== Work task ==
According to the article calling for a world assembly, what does the writer name as the most serious impediment to resolving the problems facing Jewish communities?

(Document passage Opens)

A Call For A World Assembly

By Mandell I. Ganchrow, M.D.

Since assuming the Presidency of the Orthodox Union nine months ago, I have had the honor of visiting a number of our communities within the United States; representing the OU in Israel, Russia and Belarus; and meeting or talking with the leaders of Jewish communities throughout the world.

It is now clear to me that the problems we are facing here in America, such as intermarriage and assimilation, are present throughout the world.  In some countries the sense of crisis is even more acute.

The most serious impediment to a resolution of these problems is the lack of communication within our broad worldwide Orthodox community.  We have failed to share our successful programs with one another.

Despite outstanding rabbinic and lay groups worldwide, there is little opportunity for us all to share our concerns and project our goals.

I believe the Orthodox Union must become the trend setter. We feel most qualified to coordinate this effort as we face these challenges together.

Since this past January, I have been corresponding with a number of world leaders regarding such an initiative.  More recently, I approached Israel’s Ministry of Religious Affairs and the World Zionist Organization’s Department of Leadership Development and Dor Hemshech on this matter as well.

During my July visit to Israel with a group of other Orthodox leaders to meet with Prime Minister Rabin, the effort continued to gather momentum.

During the visit, while working on plans for our own January 1996 Jerusalem 3000 Convention, I introduced the idea of a gathering of the Conference of Orthodox Synagogues and Kehillot in Jerusalem to coincide with the OU’s plans for January, 1996.

My suggestion was met with great enthusiasm by both Israeli officials and our counterparts worldwide.  We have since issued initial invitations worldwide in hopes of bringing together some 100 to 200 rabbis, lay leaders and academics for the purpose of tackling the problems that unite and concern each and every one of us.

The agenda, I suggest, should include a discussion of:

1.  Assimilation and Intermarriage: How do we grapple with the burgeoning crisis? How do we reach our youth more effectively?

2. Pluralism: How do we intensify our support for Torah and mitzvot? How do we project our agenda to a skeptical Jewish world?

(Document passage Closes)
(Dataset extract Opens)

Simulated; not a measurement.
{"formula": "MoSBr", "space_group": "F-43m", "property": "Seebeck coefficient against doping and temperature", "of": {"carriers": "holes"}, "method": {"name": "Boltzmann equation at a constant relaxation time, on r²SCAN's bands with spin–orbit coupling", "program": "The DFT code and BoltzTraP2 26.3.1", "known_error": "In our only tests with gaps over 1 eV in r²SCAN, on three oxides and TiCoSb, whose gaps reach 2.2 eV, it fell short of all 14 measured coefficients, typically by a third."}, "notes": ["BoltzTraP2 interpolated the bands from 35 k-points that symmetry leaves distinct, and misses further points near the edges by about 1 meV.", "Each mass is that of one parabolic band with as many holes and the same conductivity or Seebeck coefficient. Those are of the holes alone, and count the undoped crystal's own among them.", "While one sign of carrier conducts, the coefficient depends on how the relaxation time changes with energy, and not on its length. The second set of values has scattering in proportion to the density of states, which in doped crystals missed measurements by more, nearly always falling short, and sometimes had the wrong sign.", "Doping only moves the Fermi level in the static crystal's bands, which is crude at 10²¹ per cm³. Phonon drag and polarons are left out, and whether the crystal can be so doped or so heated isn't calculated."], "caution": "Some of these results are doubtful; see the notes after them.", "structure": {"cell": {"a": 10.027}, "sites": [["Mo", "16e", 0.0976, 0.0976, 0.0976], ["S", "16e", 0.8689, 0.8689, 0.8689], ["Br", "16e", 0.3718, 0.3718, 0.3718]], "relaxed_in": "r²SCAN", "starting_structure": "a calculated one from the Materials Project"}, "values": {"net_doping_per_cm3": [1e+18, 1e+19, 1e+20, 1e+21], "seebeck_coefficient_microvolt_per_K": {"300 K": [764, 565, 366, 163], "600 K": [752, 609, 411, 212], "900 K": [-584, 42, 437, 250]}, "seebeck_coefficient_with_scattering_by_density_of_states_microvolt_per_K": {"300 K": [766, 568, 369, 164], "600 K": [307, 602, 410, 210], "900 K": [-609, -562, 369, 262]}, "conductivity_over_relaxation_time_1e18_per_ohm_m_s": {"300 K": [0.0021, 0.021, 0.21, 1.9], "600 K": [0.0014, 0.014, 0.14, 1.3], "900 K": [0.037, 0.018, 0.1, 0.96]}, "undoped_seebeck_coefficient_microvolt_per_K": {"600 K": -849, "900 K": -597}, "undoped_seebeck_coefficient_with_scattering_by_density_of_states_microvolt_per_K": {"600 K": -869, "900 K": -587}, "undoped_conductivity_over_relaxation_time_1e18_per_ohm_m_s": {"600 K": 0.0012, "900 K": 0.049}, "undoped_carriers_of_each_sign_per_cm3": {"600 K": 3.4e+16, "900 K": 1.6e+18}, "fermi_level_below_the_valence_band_top_eV": {"300 K": [-0.19, -0.13, -0.07, 0.0], "600 K": [-0.42, -0.3, -0.18, -0.05], "900 K": [-0.6, -0.48, -0.3, -0.11]}, "conductivity_mass_in_electron_masses": {"300 K": [13, 13, 13, 15], "600 K": [21, 21, 21, 22], "900 K": [28, 28, 28, 29]}, "seebeck_mass_in_electron_masses": {"300 K": [8.1, 8.1, 8.0, 6.9], "600 K": [5.7, 5.7, 5.7, 5.3], "900 K": [5.1, 5.1, 5.0, 4.9]}, "highest_power_factor_over_relaxation_time_1e10_W_per_m_K2_s": {"300 K": 5.4, "600 K": 5.6, "900 K": 6.0}, "doping_at_that_power_factor_per_cm3": {"300 K": 7e+20, "600 K": 1e+21, "900 K": 1e+21}, "seebeck_coefficient_at_that_power_factor_microvolt_per_K": {"300 K": 195, "600 K": 212, "900 K": 250}, "gap_of_these_bands_eV": 1.02}, "ground_state": {"method": "r²SCAN", "program": "dft", "energy_above_hull_meV_per_atom": 0, "magnetic_order": "none"}, "notes_on_the_results": {"notes": ["The undoped crystal's own electrons and holes change the coefficient by 10 μV/K or more up to 10¹⁸ per cm³ at 600 K and up to 10²⁰ at 900 K, and the second set's often at heavier doping and lower temperature too. Those values, of which some even have their sign reversed, hang on the gap, and on giving electrons and holes the same relaxation time. r²SCAN usually makes a gap too narrow. HSE06 gives these bands a gap of 1.72 eV.", "The holes are so heavy that they may hop rather than move in bands, which the calculation assumes.", "The bands have a gap of 1.02 eV, against a gap of 1.08 eV without spin–orbit coupling.", "Within 0.3 eV of their top, the valence bands have maxima at a point near k = (0.58, 0.58, 0) (one valley, in one spin–orbit branch), at X (3 valleys, in one spin–orbit branch, 0.03 eV lower), at X (one valley, in one spin–orbit branch, 0.13 eV lower), at X (3 valleys, in one spin–orbit branch, 0.13 eV lower) and further off at other points. Here k is in the reciprocal axes of the conventional cell. Valleys with a barrier of under 15 meV between them count as one. Where the coupling parts the spins, a valley that is named for a point may lie beside it.", "The undoped values hang on the gap, and the coefficient above all on the assumption that electrons and holes have the same relaxation time. At 600 K they hold only for a perfect crystal, since a real one's defects can outnumber so few carriers. At 600 K the coefficient can be tens of μV/K off, since the sums count no state over 18 kT from the Fermi level. At 300 K the gap is too wide for the sums to give them.", "The highest power factor is sought among the dopings of 10¹⁷ to 10²¹ per cm³ that give the coefficient the carriers' own sign, and leave the Fermi level within 0.5 eV of the gap. At 600 and 900 K it is still rising at one of those limits.", "The remaining notes are on the crystal's structure and ground state.", "At its size, the gap in r²SCAN is typically 20 to 40% too narrow, by our tests, and can be under half the real one."]}, "run_times": {"this_property": ["r²SCAN+SOC single point with band energies, 2 runs (12 atoms, 4×4×4 k-mesh): 9 s (bands at 16 k-points) and 19 s (bands at 47 k-points) on 16 vCPUs (AMD EPYC).", "BoltzTraP2, band interpolation and Boltzmann transport (12 atoms, 14 bands, 35 irreducible k-points): 7 s on 4 vCPUs (AMD EPYC).", "BoltzTraP2, band interpolation and search for valleys (12 atoms, 14 bands, 35 irreducible k-points): 4 s on 4 vCPUs (AMD EPYC).", "Together these used 8.2 vCPU-minutes."]}}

(Dataset extract Closes)

== Result of this task ==
The lack of communication within the broad worldwide Orthodox community.